Text under study:

Now that we have finalized the model, we need to save it to file.

2. Save Finalized Model To File

Continuing on from the previous section, we need to save the finalized model to a file on your disk.

This is so that we can load it up at a later time, or even on a different computer in the future and use it to make predictions. We won’t need the training data in the future, just the model of that data.

You can easily save a trained model to file in the Weka Explorer interface.

1. Right click on the result item for your model in the “Result list” on the “Classify” tab.

2. Click “Save model” from the right click menu.

Weka Save Model to File

Weka Save Model to File

3. Select a location and enter a filename such as “logistic”, click the “Save button.

Your model is now saved to the file “logistic.model”.

Required action:
Using the text under study, explain in one or two sentences why the finalized model needs to be saved to a file on disk.

Records shown:
Simulation summary

Formula	Symmetry	System	Method	Remark	Result	measured
LiCH3O3	Pna21	-0.5% biaxial strain in the (001) plane	PBE+D3(BJ)	without LO-TO splitting	highest optical phonon frequency at Γ 3387 cm^-1	-
Nb1 Se2 Te2 Y1	P-6m2	-	LDA	-	density of states within about 0.2 eV of the Fermi energy 0.981 states/eV per atom	-
S	Pm-3m	[111] axis strained uniaxially by +1.5%	TPSS	doubtful: the k-mesh, or the interpolation on it, may be too coarse	E_strained − E_unstrained -0.678 meV atom⁻¹; longitudinal stress in uniaxial tension (+) or compression (−) -0.185 GPa	-
4H-Ge	-	-	GFN1-xTB (tight binding)	-	bulk modulus B 70 GPa	Ge (diamond cubic, Fd-3m): bulk modulus = 77 GPa
zincblende CdS	-	-	LDA	-	volume 24.2 Å^3/atom	volume = 24.81 Å³/atom (diffraction)
Al1 O6 Sc1 Y2	R3	-	LDA	-	calculated bandgap 4.55 eV	-
In5 Sn1	R32	+2% (0001) biaxial strain	PBEsol	-	⟨σ∥⟩ (tension positive) 0.787 GPa	-
L12 ZrAl3	Pm-3m	-	PBEsol	-	density of states within about 0.2 eV of the Fermi energy 0.448 states/eV per atom; average Fermi velocity 7.169 10⁵ m/s; G_Hill 71.49 GPa; Hill-averaged Young's modulus 176.2 GPa; elastic stiffness coefficient c11 189.9 GPa; elastic stiffness coefficient c12 69.86 GPa	ZrAl3 (tetragonal, I4/mmm): Young's modulus = 196 GPa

Calculations on Li<sub>3</sub>Mn<sub>4</sub>O<sub>8</sub> in R-3m with r2SCAN+U yield a calculated bandgap of 0.43 eV.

Answer for this exercise:
Saving the finalized model to a file makes it possible to load it at a later time, or even on a different computer in the future, and use it to make predictions.